I came across this article recently and thought it worth commenting on in the context of my work as a male escort in Sydney, Australia.
The gist of the article is that older women (and also younger generations) are moving away from the model of conventional romantic relationships and instead finding happiness in deeper friendships (possibly with people of the same sex) rather than trying to get that from a romantic relationship.
This is I suspect influenced by changes in social norms and the decline of women’s financial dependence on men. (Many) women no-longer need to be in a relationship with a man to be able to provide for children, or just to get by.

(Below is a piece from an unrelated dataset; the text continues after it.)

127, "eV_Å²": {"r²SCAN": 170.0, "ZBL": 220.0}}, "Ir on Cr": {"energy_in_the_laboratory_eV": 470, "eV_Å²": {"r²SCAN": 628.0, "ZBL": 814.0}}}}, {"energy_eV": 300, "area_Å²": {"r²SCAN": 2.65, "LDA": 2.64, "PBE0": 2.65, "ωB97M-V": 2.65, "MP2": 2.64, "CCSD(T)": 2.65, "ZBL": 3.19, "Kr–C": 2.9, "Molière": 3.31}, "formulas'_errors_in_%_of_r²SCAN's_area": {"ZBL": 20.2, "Kr–C": 9.5, "Molière": 24.9}, "nuclear_stopping": {"Cr on Ir": {"energy_in_the_laboratory_eV": 381, "eV_Å²": {"r²SCAN": 339.0, "ZBL": 407.0}}, "Ir on Cr": {"energy_in_the_laboratory_eV": 1409, "eV_Å²": {"r²SCAN": 1250.0, "ZBL": 1510.0}}}}, {"energy_eV": 1000, "area_Å²": {"r²SCAN": 1.55, "LDA": 1.54, "PBE0": 1.55, "ωB97M-V": 1.55, "MP2": 1.55, "CCSD(T)": 1.55, "ZBL": 1.75, "Kr–C": 1.61, "Molière": 1.9}, "formulas'_errors_in_%_of_r²SCAN's_area": {"ZBL": 12.8, "Kr–C": 4.2, "Molière": 22.9}, "nuclear_stopping": {"Cr on Ir": {"energy_in_the_laboratory_eV": 1271, "eV_Å²": {"r²SCAN": 660.0, "ZBL": 744.0}}, "Ir on Cr": {"energy_in_the_laboratory_eV": 4697, "eV_Å²": {"r²SCAN": 2440.0, "ZBL": 2750.0}}}}, {"energy_eV": 3000, "area_Å²": {"r²SCAN": 0.852, "LDA": 0.85, "PBE0": 0.852, "ωB97M-V": 0.852, "MP2": 0.852, "CCSD(T)": 0.852, "ZBL": 0.927, "Kr–C": 0.863, "Molière": 1.02}, "formulas'_errors_in_%_of_r²SCAN's_area": {"ZBL": 8.8, "Kr–C": 1.3, "Molière": 19.6}, "nuclear_stopping": {"Cr on Ir": {"energy_in_the_laboratory_eV": 3812, "eV_Å²": {"r²SCAN": 1090.0, "ZBL": 1180.0}}, "Ir on Cr": {"energy_in_the_laboratory_eV": 14090, "eV_Å²": {"r²SCAN": 4020.0, "ZBL": 4380.0}}}}]}, "electronic_states": {"about": "In r²SCAN. The screening is the energy as a share of the bare nuclei's repulsion. The spin is the excess of electrons with one spin over those with the other, or 2S. Where S² is well over S(S + 1), the determinant mixes several spin states, and its spin needn't be the true ground state's. Other methods' spins are given where their lowest configuration's differs. A dipole is positive if the second atom's end is. The next configuration's energy is over the lowest's, and is given only where one that was run lies within 1 eV, other than by the coupling of its spins alone.", "values": [{"distance_Å": 0.3, "screening": 0.115, "electrons": "35 σ, 42 π, 20 δ, 4 φ", "spin": 3, "S²": 3.77, "highest_filled_level_eV": -5.57, "dipole_D": 0.03, "starts_tried": 16}, {"distance_Å": 0.35, "screening": 0.0894, "electrons": "35 σ, 42 π, 20 δ, 4 φ", "spin": 3, "S²": 3.76, "highest_filled_level_eV": -6.15, "dipole_D": 0.55, "starts_tried": 15}, {"distance_Å": 0.4, "screening": 0.0694, "electrons": "36 σ, 41 π, 20 δ, 4 φ", "spin": 1, "S²": 0.76, "highest_filled_level_eV": -3.61, "dipole_D": -2.3, "next_configuration_eV": 1.0, "starts_tried": 15}, {"distance_Å": 0.45, "screening": 0.0546, "electrons": "37 σ, 40 π, 20 δ, 4 φ", "spin": 1, "S²": 0.75, "highest_filled_level_eV": -3.73, "dipole_D": 0.76, "next_configuration_eV": 0.39, "starts_tried": 18}, {"distance_Å": 0.5, "screening": 0.0437, "electrons": "36 σ, 42 π, 19 δ, 4 φ", "spin": 3, "S²": 3.76, "highest_filled_level_eV": -3.64, "dipole_D": -1.24, "spin_in_other_methods": {"LDA": 1, "Hartree–Fock": 5, "MP2": 1, "CCSD(T)": 1}, "next_configuration_eV": 0.19, "starts_tried": 28}, {"distance_Å": 0.6, "screening": 0.0286, "electrons": "37 σ, 42 π, 18 δ, 4 φ", "spin": 5, "S²": 8.75, "highest_filled_level_eV": -3.76, "dipole_D": -0.69, "next_configuration_eV": 0.77, "starts_tried": 24}, {"distance_Å": 0.7, "screening": 0.0184, "electrons": "38 σ, 42 π, 17 δ, 4 φ", "spin": 3, "S²": 3.79, "highest_filled_level_eV": -4.43, "dipole_D": -2.31, "next_configuration_eV": 0.23, "starts_tried": 25}, {"distance_Å": 0.8, "screening": 0.0119, "electrons": "38 σ, 42 π, 17 δ, 4 φ", "spin": 3, "S²": 3.78, "highest_filled_level_eV": -4.22, "dipole_D": -2.02, "next_configuration_eV": 0.15, "starts_tried": 23}, {"distance_Å": 0.9, "screening": 0.00775, "electrons": "38 σ, 42 π, 17 δ, 4 φ", "spin": 3, "S²": 3.79, "highest_filled_level_eV": -4.23, "dipole_D": -2.02, "next_configuration_eV": 0.72, "starts_tried": 23}, {"distance_Å": 1.0, "screening": 0.00509, "electrons": "38 σ, 42 π, 17 δ, 4 φ", "spin": 3, "S²": 3.79, "highest_filled_level_eV": -4.22, "dipole_D": -2.05, "next_configuration_eV": 0.36, "starts_tried": 23}, {"distance_Å": 1.1, "screening": 0.00331, "electrons": "38 σ, 41 π, 18 δ, 4 φ", "spin": 3, "S²": 3.78, "highest_filled_level_eV": -3.38, "dipole_D": -2.19, "next_configuration_eV": 0.11, "starts_tried": 23}, {"distance_Å": 1.2, "screening": 0.00209, "electrons": "39 σ, 40 π, 18 δ, 4 φ", "spin": 3, "S²": 3.76, "highest_filled_level_eV": -3.49, "dipole_D": 0.02, "next_configuration_eV": 0.23, "starts_tried": 47}, {"distance_Å": 1.3, "screening": 0.00126, "electrons": "39 σ, 40 π, 18 δ, 4 φ", "spin": 3, "S²": 3.76, "highest_filled_level_eV": -3.61, "dipole_D": -0.16, "next_configuration_eV": 0.54, "starts_tried": 44}, {"distance_Å": 1.4, "screening": 0.00071, "electrons": "39 σ, 40 π, 18 δ, 4 φ", "spin": 3, "S²": 3.77, "highest_filled_level_eV": -3.73, "dipole_D": -0.29, "next_configuration_eV": 0.81, "starts_tried": 42}, {"distance_Å": 1.5, "screening": 0.000351, "electrons": "39 σ, 40 π, 18 δ, 4 φ", "spin": 3, "S²": 3.78, "highest_filled_level_eV": -3.85, "dipole_D": -0.44, "spin_in_other_methods": {"MP2": 1}, "next_configuration_eV": 0.89, "starts_tried": 39}, {"distance_Å": 1.6, "screening": 0.000123, "electrons": "39 σ, 40 π, 18 δ, 4 φ", "spin": 3, "S²": 3.8, "highest_filled_level_eV": -3.97, "dipole_D": -0.69, "spin_in_other_methods": {"MP2": 1}, "next_configuration_eV": 0.74, "starts_tried": 40}, {"distance_Å": 1.8, "screening": -0.000102, "electrons": "39 σ, 40 π, 18 δ, 4 φ", "spin": 3, "S²": 3.89, "highest_filled_level_eV": -4.13, "dipole_D": -1.66, "spin_in_other_methods": {"MP2": 1}, "next_configuration_eV": 0.31, "starts_tried": 35}, {"distance_Å": 2.0, "screening": -0.00017, "electrons": "39 σ, 40 π, 18 δ, 4 φ", "spin": 3, "S²": 4.25, "highest_filled_level_eV": -4.18, "dipole_D": -2.87, "spin_in_other_methods": {"MP2": 5}, "next_configuration_eV": 0.03, "starts_tried": 40}]}, "convergence_with_the_basis": [{"distance_Å": 0.45, "r²SCAN_eV": {"double_zeta": 3270.1, "triple_zeta": 3230.0, "quadruple_zeta": 3226.4}, "triple_over_quadruple_in_%": 0.1}, {"distance_Å": 0.9, "r²SCAN_eV": {"double_zeta": 235.0, "triple_zeta": 229.3, "quadruple_zeta": 228.0}, "triple_over_quadruple_in_%": 0.5}, {"distance_Å": 1.3, "r²SCAN_eV": {"double_zeta": 26.49, "triple_zeta": 25.79, "quadruple_zeta": 25.64}, "triple_over_quadruple_in_%": 0.6}, {"distance_Å": 1.6, "r²SCAN_eV": {"double_zeta": 2.189, "triple_zeta": 2.041, "quadruple_zeta": 2.011}, "triple_over_quadruple_in_%": 1.5}], "against_VASP": {"about": "How close VASP's PAW files can come. These are other runs than those above: r²SCAN without spin and with Fermi smearing of 0.3 eV, for the pair and its atoms, so that both codes treat spin and occupations alike. The values are free energies. VASP had its PBE-made files, a cubic box of 11 Å and the stated cutoff. Its error is against PySCF with all electrons, and includes those of its frozen cores, its overlapping spheres, its cutoff and its box, and that of PySCF's basis. The box's reached 3.5% in tests with Cs, at 3 eV. VASP's error is given as a percentage only where the all-electron repulsion is over 3 eV. A null is a run that didn't converge or finish, as VASP's may not where its spheres overlap far.", "values": [{"distance_Å": 1.0, "all_electrons_eV": 130.2, "VASP_eV": {"Cr and Ir at 400 eV": 44.32, "Cr_pv and Ir at 400 eV": 80.04, "Cr_sv_GW and Ir_sv_GW at 900 eV": 165.2}, "error_in_%": {"Cr and Ir at 400 eV": -65.9, "Cr_pv and Ir at 400 eV": -38.5, "Cr_sv_GW and Ir_sv_GW at 900 eV": 26.9}}, {"distance_Å": 1.1, "all_electrons_eV": 74.67, "VASP_eV": {"Cr and Ir at 400 eV": 23.47, "Cr_pv and Ir at 400 eV": 43.37, "Cr_sv_GW and Ir_sv_GW at 900 eV": 93.45}, "error_in_%": {"Cr and Ir at 400 eV": -68.6, "Cr_pv and Ir at 400 eV": -41.9, "Cr_sv_GW and Ir_sv_GW at 900 eV": 25.2}}, {"distance_Å": 1.2, "all_electrons_eV": 41.14, "VASP_eV": {"Cr and Ir at 400 eV": 11.25, "Cr_pv and Ir at 400 eV": 22.88, "Cr_sv_GW and Ir_sv_GW at 900 eV": 50.09}, "error_in_%": {"Cr and Ir at 400 eV": -72.7, "Cr_pv and Ir at 400 eV": -44.4, "Cr_sv_GW and Ir_sv_GW at 900 eV": 21.8}}, {"distance_Å": 1.3, "all_electrons_eV": 20.84, "VASP_eV": {"Cr and Ir at 400 eV": 4.428, "Cr_pv and Ir at 400 eV": 11.84, "Cr_sv_GW and Ir_sv_GW at 900 eV": 24.57}, "error_in_%": {"Cr and Ir at 400 eV": -78.7, "Cr_pv and Ir at 400 eV": -43.2, "Cr_sv_GW and Ir_sv_GW at 900 eV": 17.9}}, {"distance_Å": 1.4, "all_electrons_eV": 8.673, "VASP_eV": {"Cr and Ir at 400 eV": 0.533, "Cr_pv and Ir at 400 eV": 5.524, "Cr_sv_GW and Ir_sv_GW at 900 eV": 10.03}, "error_in_%": {"Cr and Ir at 400 eV": -93.8,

So this opens up the opportunity for women to find different ways of satisfying their emotional needs and according the research quoted in the article many women are doing this through close friendships rather than romantic relationships with men.
I think that on the whole this is a positive thing. It is good to challenge conventional ideas about how we find happiness in life – and realising that it is possible to separate things like emotional fulfillment, intellectual fulfillment/challenge, and sexual fulfillment makes it much, much easier in my opinion to be able to fill your life with those things without being forced to compromise.
I literally see women doing this with my work. Women who have no-sexual relationships with a committed partner come to me for the sex that the relationship doesn’t give them. Others don’t have a committed relationship, but do have a strong friend network who give them emotional fulfillment, but not sex, so they come to me to get the physical intimacy that they don’t get elsewhere.
This isn’t a passing thing either. I have clients who have been coming to me for between five to ten years. So some women really do see my service as a long term part of their lives.
This won’t work for everyone, but I’m glad that sex work is decriminalised (mostly) here in Australia and can therefore help women to create better lives for themselves.